→ SOURCE TEXT:
-- Opening Marker --
PostgreSQL Full-Text Search In Production

So you added a search box.

It worked great for two months. The table had eighty thousand rows, WHERE name ILIKE '%' || $1 || '%' returned in 30ms, and nobody on the team had a reason to think about it. Then product asked for "search descriptions too." Then someone wanted "results by relevance, not just date." Then the table crossed a few million rows and the same query started taking four seconds, the database CPU graph started doing impressions of a heartbeat monitor, and the on-call engineer learned to dread the words "search is slow."

That's the moment every Postgres-backed product hits, eventually. The moment where ILIKE runs out of room and you have to actually think about how text gets searched.

Postgres has full-text search built in. It's good. It's been good since 2008. It's not as flexible as Elasticsearch and it's not as effortless as Algolia, but for the vast majority of products you don't need either of those: use the FTS that's already in your database, and use it correctly.

This piece is about the "correctly" part. Not the syntax tour you can get from the docs in five minutes. The stuff that decides whether your search box scales or melts: where you put the tsvector, which index you put on it, how you rank, and the dictionary surprises that quietly ruin everything.

The 60-Second tsvector Mental Model

Postgres FTS is built on two types: tsvector and tsquery.

A tsvector is what you get when you take a piece of text, tokenize it, normalise the tokens (lowercase, strip stopwords, stem), and store the result as a sorted list of lexemes with their positions. A tsquery is the parsed search query in the same lexeme space. The @@ operator answers: does this tsvector match this tsquery?

SQL

SELECT to_tsvector('english', 'The quick brown foxes were jumping over the lazy dogs');
--  'brown':3 'dog':10 'fox':4 'jump':6 'lazi':9 'quick':2

Notice what happened. "The" and "were" and "over" are gone: they're stopwords in the english configuration. "foxes" became fox. "jumping" became jump. "lazy" became lazi (Snowball stemming is aggressive and a little ugly). The numbers are positions, used later for phrase queries and ranking.

A tsquery goes through the same normalisation:

SQL

SELECT plainto_tsquery('english', 'jumping foxes');
--  'jump' & 'fox'

Match the two:

SQL

SELECT to_tsvector('english', 'The quick brown foxes were jumping over the lazy dogs')
    @@ plainto_tsquery('english', 'jumping foxes');
--  t

That's the whole game. Tokenize both sides into the same shape, then ask whether the document's lexemes contain the query's lexemes.
-- Closing Marker --
Using the piece on PostgreSQL full-text search, answer these in brief.
1. How many rows did the table have while the ILIKE query was returning in 30ms?
2. On which two types is Postgres FTS built?
3. What does "lazy" become in the english configuration?

→ INFORMATION PROVIDED:
-- Opening Marker --
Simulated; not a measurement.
{"property": "core-level binding energies and their shifts (XPS)", "surface": "α-cristobalite SiO₂(101) with 4.9 single silanols per nm²", "species": "What this step leaves on the surface.", "step": "Ligand's removal by a hydrogen atom, on α-cristobalite SiO₂(101) with 4.9 single silanols per nm²: first AlMe₂(OiPr) monomer binds at O–H and loses Me as CH₄; and in this step an H atom takes the grafted group's Me, as CH₄", "equation": "O–AlMe(OiPr)* + H → O–Al(OiPr)* + CH₄", "notation": "A star marks what is bound to the surface. The atoms before a grafted atom count the surface's hydrogens that its ligands have taken, and it may be bonded to more. Me is methyl and OiPr is isopropoxo.", "molecules": ["AlMe₂(OiPr), isopropoxodimethylaluminium (DMAI)", "H, hydrogen atom", "CH₄, methane"], "structure_from": "r²SCAN+rVV10 in our DFT code relaxed it, after a search with a learned potential. In that functional the step's energy is -0.89 eV, where a negative one is downhill. That doesn't show that the step occurs, and the product may have lower forms.", "series": ["Core levels after a step on several surfaces: first AlMe₂(OiPr) monomer binds at X–H and loses Me as CH₄; and in this step an H atom takes the grafted group's Me, as CH₄, changing the surface", "Core levels after a step on α-cristobalite SiO₂(101) with 4.9 single silanols per nm²: first a precursor of Al binds at O–H and loses Me as CH₄; and in this step an H atom takes the grafted group's Me, as CH₄, changing the rest of the precursor", "Core levels after a step on α-cristobalite SiO₂(101) with 4.9 single silanols per nm²: first AlMe₂(OiPr) monomer binds at O–H and loses Me as CH₄; and in this step an H atom takes the grafted group's L, as HL, changing which ligand L reacts"], "slab": "The slab was cut from the bulk crystal, with two sheets of tetrahedra. Its lowest layers are held at the bulk's places, and their cut bonds are capped with H. Its top was annealed with the learned potential PET-MAD-S 1.6, and r²SCAN+rVV10 then chose among several forms. Here its cell has 65 O, 32 Si, 22 H, Al and 3 C in all, on 1.63 nm², which makes 0.61 of the added species per nm².", "definition": "A binding energy is the energy that takes one electron out of that atom's core shell, with the other electrons relaxed and the nuclei held, as in the main line of an X-ray photoelectron spectrum (XPS). It counts from the clean face's vacuum level, with the substrate's own lines held where they are on the clean face, as spectra are aligned in practice. A measured spectrum counts from the sample's Fermi level, and so lies several eV lower, so it's the distances between the lines here, the substrate's included, that compare with one. A shift is this line less the other, so that a positive one is a higher binding energy. Its initial-state part is the change in the depth of the shell's Kohn–Sham level without a hole, and its final-state part is the rest, which is negative where the hole is better screened. Satellites, multiplets and vibrations are left out.", "method": "Plane-wave PAW DFT in VASP 6.6.1, in r²SCAN, HSE06 and PBEsol, all on that one structure, with a cutoff of 450 eV, real-space projectors, Gaussian smearing of 0.05 eV, the Γ point, and the Coulomb kernel cut off across the vacuum. The PAW files are O, Si_GW, H, Al_GW and C. Each energy is the difference of two self-consistent total energies, with and without the hole (ΔSCF). The hole is spherical and has no spin, and the rest of the core is frozen. The runs are spin-polarised, with the total moment held at 1 μB. The electron leaves the slab. Our own classical correction turns the thin slab, with a hole in every cell, into a thick solid with one hole. It treats the hole as a charge in a layered dielectric (after Komsa and Pasquarello, Phys. Rev. Lett. 110, 095505, 2013), whose permittivity is the slab's own answer to a field in r²SCAN. With a hole the bands' fillings are held, with few or no empty bands, so VASP's warnings of too few bands and of their order are expected. The energy is minimised until a step gains under 3 meV, or for at most 21 steps (twice, if those still gain over 30), in PBEsol from the ground state's orbitals, and then in each other functional from the last one's. That aims at the state which grows out of the ground state, though where the hole pulls an empty level down, electrons can drift into it. Charges are Bader's, from critic2, and count the hole's own. They're only a rough guide to a shift, since a hole makes its atom's basin swell, and the border between two atoms of one element moves easily. So a species' gain of Bader electrons overstates what the hole draws from the slab, most of all where its atom is bonded to the surface. A bond here is a distance within about 0.4 Å of the sum of two covalent radii.", "scale": "The calculation gives only differences, so each functional is made to match one measured line of each element, which no shift depends on: Al 2p3/2 at 72.7 eV from the Fermi level in aluminium (as given by Preobrajenski et al., 2021), with HSE06 made to match r²SCAN on AlCl3 gas instead; O 1s at 539.9 eV in H2O gas (as given by Ozaki et al., 2016); C 1s at 290.84 eV in CH4 gas (as given by Wang and Chong, 2025); Si 2p3/2 at 107.1 eV in SiH4 gas (our estimate from the 107.3 eV that Ozaki et al., 2016 give for Si 2p, which we take for the doublet's centre).", "known_errors": "Our lab check was on OH, water and small molecules on oxides, half of them on TiO₂, and OH on GaN. r²SCAN missed 14 measured shifts between two lines of one element in one sample by 0.30 eV on average, or 11% of their mean size (HSE06 by 0.31 eV and PBEsol by 0.29 eV), and by 1.1 at most, and had the right sign in 14 of the 14 of 0.2 eV or more. It missed 5 distances between lines of unlike elements by 0.28 eV on average, or 0.14% (HSE06 by 0.23 eV and PBEsol by 0.45 eV), and by 0.5 at most. That met our own marks. It had no case like this one, with such a species on this sort of substrate, so these values' errors may be larger. The scale of Al is set in a metallic crystal, and carries over to other materials less well. On such scales r²SCAN's binding energies of gases were off from measurements by -0.1 to +0.1 eV for Sn, -1.2 to -0.3 eV for Ti, -1.1 to -0.3 eV for Cr, +0.3 to +0.4 eV for Fe and +0.2 to +0.9 eV for Co (at most 0.3%), and no other element was tested. A distance between such a line and another element's has that error too, and shifts between like compounds should be surer. In the tests by which we chose the PAW files, r²SCAN's shifts between molecules differed on average from those of all-electron PySCF, whose whole core relaxes, by 0.11 eV for Al (5%; 6 molecules; 0.07 eV in the final-state part alone), 0.09 eV for O (6%; 8 molecules; 0.04 eV in the final-state part alone), 0.06 eV for C (1%; 10 molecules; 0.03 eV in the final-state part alone) and 0.06 eV for Si (2%; 6 molecules; 0.06 eV in the final-state part alone). In tests on a few insulators and semiconductors, a line moved by 0.03 eV on average and 0.16 at most with the holes twice as far apart, at the same coverage (21 holes, in PBEsol); by 0.03 eV on average and 0.10 at most with a thicker slab (9 holes, in PBEsol); by 0.01 eV on average and 0.08 at most with a finer k-mesh (15 holes, in PBEsol); by 0.03 eV on average and 0.13 at most with a cutoff of 600 eV and exact projectors (9 holes, in r²SCAN). Between our thin slabs of one compound, the distance of the substrate's own lines from each other varies by up to about 0.4 eV (0.7 in SrTiO₃). No shift of a surface species from a free molecule was checked against measurements, and such a one also has the error of the face's vacuum level. The lines are for this coverage, and include the field of the species in the other cells. In three PBEsol tests outside metals, a quarter of the coverage moved a line by 0.14 to 0.37 eV, or 14 to 27% of the species' change to the vacuum level. A line also depends on its structure: bonds 0.02 Å shorter moved one molecule's Hf 4f by 0.22 eV.", "substrate": {"about": "Its own lines are of a hole on one atom near the clean slab's middle, which is only 4 Å under its outermost atoms, moved by their initial-state shifts to the mean of that element's atoms there.", "binding_energy_eV": {"Si 2p3/2": {"r²SCAN": 108.64, "HSE06": 108.69, "PBEsol": 108.4}, "O 1s": {"r²SCAN": 537.97, "HSE06": 537.95, "PBEsol": 537.94}}, "electronic_permittivity_in_the_slab's_middle_in_r²SCAN": 2.2, "change_of_the_vacuum_level_from_the_clean_face's_in_r²SCAN_eV": -0.18}, "lines": [{"line": "Al 2p3/2", "atom": "Al1", "which_is": "Al in C3H7AlO, bonded to O, and to 2 O of the surface", "atoms_like_it_with_itself": 1, "bond_lengths_ang": {"O": [1.74], "surface O": [1.73, 2.0]}, "height_over_the_clean_face's_outermost_heavy_atom_ang": 0.9, "binding_energy_eV": {"r²SCAN": 80.02, "HSE06": 80.03, "PBEsol": 79.92}, "shifts": [{"from": "free AlMe2(OiPr)'s Al bonded to O and 2 C", "eV": {"r²SCAN": 0.58, "HSE06": 0.6, "PBEsol": 0.55}, "initial-state_part_in_r²SCAN_eV": 1.33, "final-state_part_in_r²SCAN_eV": -0.75}], "in_r²SCAN": {"bader_charge_without_and_with_the_hole_e": [1.75, 2.22], "species'_gain_of_bader_electrons_with_the_hole": 0.33, "moment_without_and_with_the_hole_muB": [0.24, 0.35], "correction_for_the_hole's_images_already_included_eV": 2.15}}, {"line": "O 1s", "atom": "O2", "which_is": "O in C3H7AlO, bonded to C and Al", "atoms_like_it_with_itself": 1, "bond_lengths_ang": {"C": [1.44], "Al": [1.74]}, "hydrogen_bonds": ["accepted from O, 1.62 Å from the H"], "height_over_the_clean_face's_outermost_heavy_atom_ang": 1.2, "binding_energy_eV": {"r²SCAN": 536.76, "HSE06": 536.73, "PBEsol": 536.9}, "shifts": [{"from": "the substrate's own line", "eV": {"r²SCAN": -1.21, "HSE06": -1.22, "PBEsol": -1.04}, "initial-state_part_in_r²SCAN_eV": -0.83, "final-state_part_in_r²SCAN_eV": -0.38}, {"from": "free AlMe2(OiPr)'s O bonded to C and Al", "eV": {"r²SCAN": -0.04, "HSE06": -0.02, "PBEsol": -0.02}, "initial-state_part_in_r²SCAN_eV": 0.76, "final-state_part_in_r²SCAN_eV": -0.8}], "in_r²SCAN": {"bader_charge_without_and_with_the_hole_e": [-1.37, -0.8], "species'_gain_of_bader_electrons_with_the_hole": 0.15, "correction_for_the_hole's_images_already_included_eV": 2.21}}, {"line": "C 1s", "atom": "C3", "which_is": "C in C3H7AlO, bonded to H, O and 2 C", "atoms_like_it_with_itself": 1, "bond_lengths_ang": {"H": [1.1], "O": [1.44], "C": [1.52, 1.52]}, "height_over_the_clean_face's_outermost_heavy_atom_ang": 2.2, "binding_energy_eV": {"r²SCAN": 291.75, "HSE06": 291.81, "PBEsol": 291.78}, "shifts": [{"from": "free AlMe2(OiPr)'s C bonded to H, O and 2 C", "eV": {"r²SCAN": -0.14, "HSE06": -0.13, "PBEsol": -0.16}, "initial-state_part_in_r²SCAN_eV": 0.51, "final-state_part_in_r²SCAN_eV": -0.65}], "in_r²SCAN": {"bader_charge_without_and_with_the_hole_e": [0.54, -0.56], "species'_gain_of_bader_electrons_with_the_hole": 0.1, "correction_for_the_hole's_images_already_included_eV": 2.28}}, {"line": "C 1s", "atom": "C4", "which_is": "C in C3H7AlO, bonded to 3 H and C", "atoms_like_it_with_itself": 2, "bond_lengths_ang": {"H": [1.09, 1.09, 1.09], "C": [1.52]}, "height_over_the_clean_face's_outermost_heavy_atom_ang": 1.4, "binding_energy_eV": {"r²SCAN": 289.94, "HSE06": 289.95, "PBEsol": 289.93}, "shifts": [{"from": "free AlMe2(OiPr)'s C bonded to 3 H and C", "eV": {"r²SCAN": -0.36, "HSE06": -0.35, "PBEsol": -0.39}, "initial-state_part_in_r²SCAN_eV": 0.36, "final-state_part_in_r²SCAN_eV": -0.72}], "in_r²SCAN": {"bader_charge_without_and_with_the_hole_e": [0.01, -1.08], "species'_gain_of_bader_electrons_with_the_hole": 0.07, "correction_for_the_hole's_images_already_included_eV": 2.23}}, {"line": "O 1s", "atom": "O5", "which_is": "surface O bonded to H and Si, and to Al of the species", "atoms_like_it_with_itself": 1, "bond_lengths_ang": {"H": [0.97], "Si": [1.69], "species Al": [2.0]}, "height_over_the_clean_face's_outermost_heavy_atom_ang": 0.0, "binding_energy_eV": {"r²SCAN": 539.86, "HSE06": 539.85, "PBEsol": 539.74}, "shifts": [{"from": "the substrate's own line", "eV": {"r²SCAN": 1.88, "HSE06": 1.9, "PBEsol": 1.8}, "initial-state_part_in_r²SCAN_eV": 1.76, "final-state_part_in_r²SCAN_eV": 0.12}], "in_r²SCAN": {"bader_charge_without_and_with_the_hole_e": [-1.55, -1.13], "correction_for_the_hole's_images_already_included_eV": 2.07}}, {"line": "O 1s", "atom": "O6", "which_is": "surface O bonded to Si, and to Al of the species", "atoms_like_it_with_itself": 1, "bond_lengths_ang": {"Si": [1.59], "species Al": [1.73]}, "height_over_the_clean_face's_outermost_heavy_atom_ang": -0.3, "binding_energy_eV": {"r²SCAN": 536.77, "HSE06": 536.73, "PBEsol": 536.82}, "shifts": [{"from": "the substrate's own line", "eV": {"r²SCAN": -1.2, "HSE06": -1.22, "PBEsol": -1.12}, "initial-state_part_in_r²SCAN_eV": -0.96, "final-state_part_in_r²SCAN_eV": -0.24}], "in_r²SCAN": {"bader_charge_without_and_with_the_hole_e": [-1.64, -0.91], "correction_for_the_hole's_images_already_included_eV": 2.05}}], "agreement_of_the_functionals": {"shifts_whose_sign_they_agree_on": 6, "shifts_whose_sign_they_disagree_on": 0, "other_shifts_within_0.1_eV_of_zero_in_one_or_more": 1, "their_mean_span": "0.08 eV, or 10% of the shifts' mean size"}, "clean_face's_top_atoms'_binding_energies_in_r²SCAN_eV": ["O bonded to H and Si, 0.3 Å deep: 538.52", "O bonded to 2 Si, 1.3 Å deep: 538.13", "O bonded to 2 Si, 1.9 Å deep: 538.04", "O bonded to 2 Si, 2.9 Å deep: 537.98"], "structure": {"about": "In Å, with z along the outward normal. The atoms with lines are numbered, and the rest of the species and the slab's nearest atoms follow.", "cell_ang": [[12.857, 0.0, 0.0], [-2.052, 12.692, 0.0], [0.0, 0.0, 23.0]], "atoms": ["Al1 0.00 0.00 0.00", "O2 -0.11 1.70 0.36", "C3 0.70 2.41 1.30", "C4 1.52 3.46 0.57", "O5 1.79 -0.08 -0.89", "O6 -1.20 -0.35 -1.20", "C -0.19 3.03 2.36", "H 0.39 3.57 3.10", "H -0.77 2.25 2.87", "H -0.89 3.72 1.90", "H 1.39 1.70 1.79", "H 2.16 3.00 -0.19", "H 0.87 4.17 0.07", "H 2.17 4.00 1.27", "H 2.20 -0.95 -0.78", "Si -1.56 -0.97 -2.62", "H -1.24 2.61 -0.34", "Si 2.20 0.69 -2.34", "O 0.89 1.55 -2.67", "O -1.07 0.09 -3.77", "O -0.29 4.85 -2.17", "O -1.92 3.20 -0.79", "O 2.45 -0.48 -3.40", "O -0.76 -2.37 -2.82", "O -3.12 -1.33 -2.86", "O 3.48 1.65 -2.17", "O 2.15 -3.32 -1.24", "Si -0.33 1.52 -3.75", "O 2.23 5.04 -2.87", "Si -1.57 3.85 -2.22", "Si 0.76 5.65 -3.11"]}, "run_times": ["the ground state of a slab in VASP, in PBEsol and then r²SCAN and then HSE06, with its answer to a field (123 atoms): 2,145 s on 16 vCPUs (AMD EPYC).", "a core hole of a slab in VASP, in PBEsol and then r²SCAN and then HSE06, 6 runs (123 atoms): 1,153 to 2,112 s each on 16 vCPUs (AMD EPYC, Intel Xeon)."]}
-- Closing Marker --
→ RESPONSE BOX:
1. Eighty thousand.
2. tsvector and tsquery.
3. lazi